Anyone Buying Class-A Single Family Homes?

91 Replies

@Andrew Neal I was basically like that, mainly because I started by accident, renting out my previous homes as I upgraded. You could basically say I currently have almost only done A. Except for one, the rest are less than 20 years old, one brand new. In my experience you can cash flow immediately, but it won’t be much. Rental rates have been about .6-.8%, (but I typically rent sightly below market) appreciation has been good, and turnover is very low with high quality tenants so far and almost no vacancy. Also no major repairs needed so far. The drawback is that it’s much slower. Needing to build up 100k or more in downpayment plus reserves before you can pull the trigger on the next one, so it’s definitely slower to ramp up. Compared to what some of these people are saying, you could buy two 50k cash outright with beter cash flow. I feel it’s built a good base for me to start so now I’m looking to diversify and get into some more of these higher return markets to supplement, but I personally would have never gone straight into those markets if I didn’t have a stable base first.

@Martin L. glad that has been working out for you. I love that there are a million and one ways to invest and what works for one person doesn't necessarily mean it will for another.

I would have kept my last home however my wife and I made about 100k in appreciation in 2 years, sold it to get out of our FHA loan and there was no way it would have cash flowed with the FHA payment. We used the proceeds to buy the cheapest home in town with a conventional loan in the most desirable part of our town and put about $7K into rehab to raise the value about $30K (est.) before ever moving in. Moving in this weekend!

I have 6 new homes that are crash pads in A neighborhood. Have a deposit on #7 with my builder. Just rented my primary residence in A+ neighborhood for $4800 a month.My other rentals are all B neighborhood's. 

I do buy C and D homes but they are all flops which I immediately sell to local buy and hold investors. Until this last Monday I have never keep any. Keeping these 2 because one is going to be a place for us to stay when in town. The other I gave to a house moving company because I'm building a new office building on lot. Closing on 2 more flops on Friday. 

Originally posted by @Andrew Neal :

I'm just curious as to who in here is buying more of the Class-A type single family rentals? ... How do your numbers look?
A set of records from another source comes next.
Calculated properties

Compound	Symmetry	Case	Functional	Remark	Result
ordered Sr₀.₅Ca₀.₅In₂O₄	F4̄3m	in the unit cell of SrCaSc₄O₈	r2SCAN	-	average nearest-neighbour interatomic distance 2.166 Å; avg. NN distance at the In site (6 neighbors) 2.161 Å
AlNaSbH	P6₃mc	in the unit cell of NaAlAsH	HSE06	-	average nearest-neighbour interatomic distance 2.051 Å; avg. NN distance at the Sb site (3 neighbors) 2.544 Å
Ga₂S₂Te	Cc	uniaxial strain ε = +1.5% along [100]	HSE06	doubtful: two programs disagree under PBEsol	average nearest-neighbour interatomic distance 2.321 Å; minimum first-shell distance around S 2.218 Å
RbMgSbCl6	P312	on the lattice of RbMgSbBr6	r2SCAN	-	average nearest-neighbour interatomic distance 2.712 Å; avg. NN distance at the Cl site (2 neighbors) 2.649 Å
InGaZnO4	R3m	+4.5% shear strain between [0001] and [11-20]	r2SCAN	-	average nearest-neighbour interatomic distance 1.985 Å; minimum first-shell distance around Zn 1.978 Å; maximum first-shell bond length around zinc 1.999 Å
Pb3GeSi6	R3m	on the lattice of Sn3GeSi6	r2SCAN	-	average nearest-neighbour interatomic distance 2.435 Å; avg. NN distance at the Pb site (4 neighbors) 2.593 Å
V₂MgS₆	C2/m	+3% biaxial strain parallel to (001), zero out-of-plane strain	r2SCAN	-	average nearest-neighbour interatomic distance 2.204 Å; minimum first-shell distance around S 2.070 Å; maximum first-shell bond length around sulfur 2.762 Å
Bi₂SnPd	Cmmm	in the unit cell of PdSnSb₂	r2SCAN	-	average nearest-neighbour interatomic distance 2.747 Å; avg. NN distance at the Bi site (7 neighbors) 3.018 Å
Hg7S2Se3Te2	R3m	on the lattice of Cd7S2Se3Te2	r2SCAN	-	average nearest-neighbour interatomic distance 2.635 Å; avg. NN distance at the Hg site (4 neighbors) 2.681 Å
SnTiNb₂S₈	P1̄	uniaxially strained by +3% along [001], zero transverse strain	r2SCAN+D3(BJ)	-	average nearest-neighbour interatomic distance 2.471 Å; minimum first-shell distance around S 2.449 Å; maximum first-shell bond length around sulfur 2.597 Å
Zn₂LaBaGe₂	P3̄m1	in the unit cell of BaLaZn₂Si₂	r2SCAN	-	average nearest-neighbour interatomic distance 2.772 Å; avg. NN distance at the Ge site (3 neighbors) 2.466 Å
VPb₂O₄	I4/mmm	in the unit cell of Ba₂VO₄	r2SCAN	-	average nearest-neighbour interatomic distance 2.130 Å; avg. NN distance at the Pb site (9 neighbors) 2.779 Å
Pd₃Zr	Pm3̄m	in the unit cell of TiPd₃	r2SCAN	-	average nearest-neighbour interatomic distance 2.753 Å; avg. NN distance at the Zr site (12 neighbors) 2.753 Å
alpha-Bi₂SeO₅	Aem2	+1.6% biaxial strain parallel to (100), zero out-of-plane strain	r2SCAN+D3(BJ)	-	average nearest-neighbour interatomic distance 1.930 Å; minimum first-shell distance around O 1.695 Å; maximum first-shell bond length around oxygen 2.468 Å
Tl₂SrBa₂AsP₃	Cm	in the unit cell of Ba₂SrIn₂AsP₃	r2SCAN	-	average nearest-neighbour interatomic distance 2.832 Å; avg. NN distance at the Tl site (4 neighbors) 2.722 Å
Pb₃Mg₂	R3̄m	sheared by +2.4% between the [0001] and [112̄0] axes	PBEsol	-	average nearest-neighbour interatomic distance 3.170 Å; minimum first-shell distance around Pb 3.155 Å; maximum first-shell bond length around lead 3.663 Å
ZnAg₂Au	I4/mmm	in the unit cell of AuCu₂Zn	r2SCAN	-	average nearest-neighbour interatomic distance 2.676 Å; avg. NN distance at the Ag site (12 neighbors) 2.677 Å
bismuth oxysulfide	Pnnm	uniaxially strained by +1% along [001], zero transverse strain	HSE06	-	average nearest-neighbour interatomic distance 2.345 Å; minimum first-shell distance around S 2.982 Å; maximum first-shell bond length around sulfur 3.913 Å
TeSe3O8	Ama2	-3% uniaxial strain along [010], other dimensions held	r2SCAN+D3(BJ)	-	average nearest-neighbour interatomic distance 1.719 Å; minimum first-shell distance around Se 1.638 Å; maximum first-shell bond length around selenium 1.810 Å
SnCuHf	F4̄3m	in the unit cell of HfIrSn	r2SCAN	-	average nearest-neighbour interatomic distance 2.742 Å; avg. NN distance at the Cu site (8 neighbors) 2.742 Å
InPdPt	C2/m	sheared by +3.6% between the [010] and [001] axes	r2SCAN	-	average nearest-neighbour interatomic distance 2.745 Å; minimum first-shell distance around Pd 2.723 Å; maximum first-shell bond length around palladium 3.086 Å
cerium oxyselenide	P3̄m1	in the unit cell of Yb₂O₂Se	PBEsol	-	average nearest-neighbour interatomic distance 2.377 Å; avg. NN distance at the Ce site (4 neighbors) 2.271 Å
Sn₃NiBa	I4mm	in the unit cell of SrNiSn₃	r2SCAN	-	average nearest-neighbour interatomic distance 2.729 Å; avg. NN distance at the Ba site (17 neighbors) 3.619 Å
gallium nitride	R3m	+1.6% biaxial strain parallel to (0001), zero out-of-plane strain	r2SCAN	-	average nearest-neighbour interatomic distance 1.961 Å; minimum first-shell distance around Ga 1.960 Å; maximum first-shell bond length around gallium 1.972 Å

Are you playing the appreciation game or are you also seeing cashflow?

 I buy rent ready 3 bdr /2 bth Class A SFHs using conventional loans.  $200k - $250k price range.  I usually pay 30-35% downpayment.  Avg rent in my area is $1600/month.  Cash flow works, and I Recast at years 1 and 2 resulting in new amoritization and increased cashflow.  Appreciation is healthy; double digits.  My strategy is buy and hold.  

Oh... so far my strategy has been more like "please don't go broke" :)

I have never heard single families referred to as class - A.  It is always a multi family term from the world I have come up in. It works though. It makes sense.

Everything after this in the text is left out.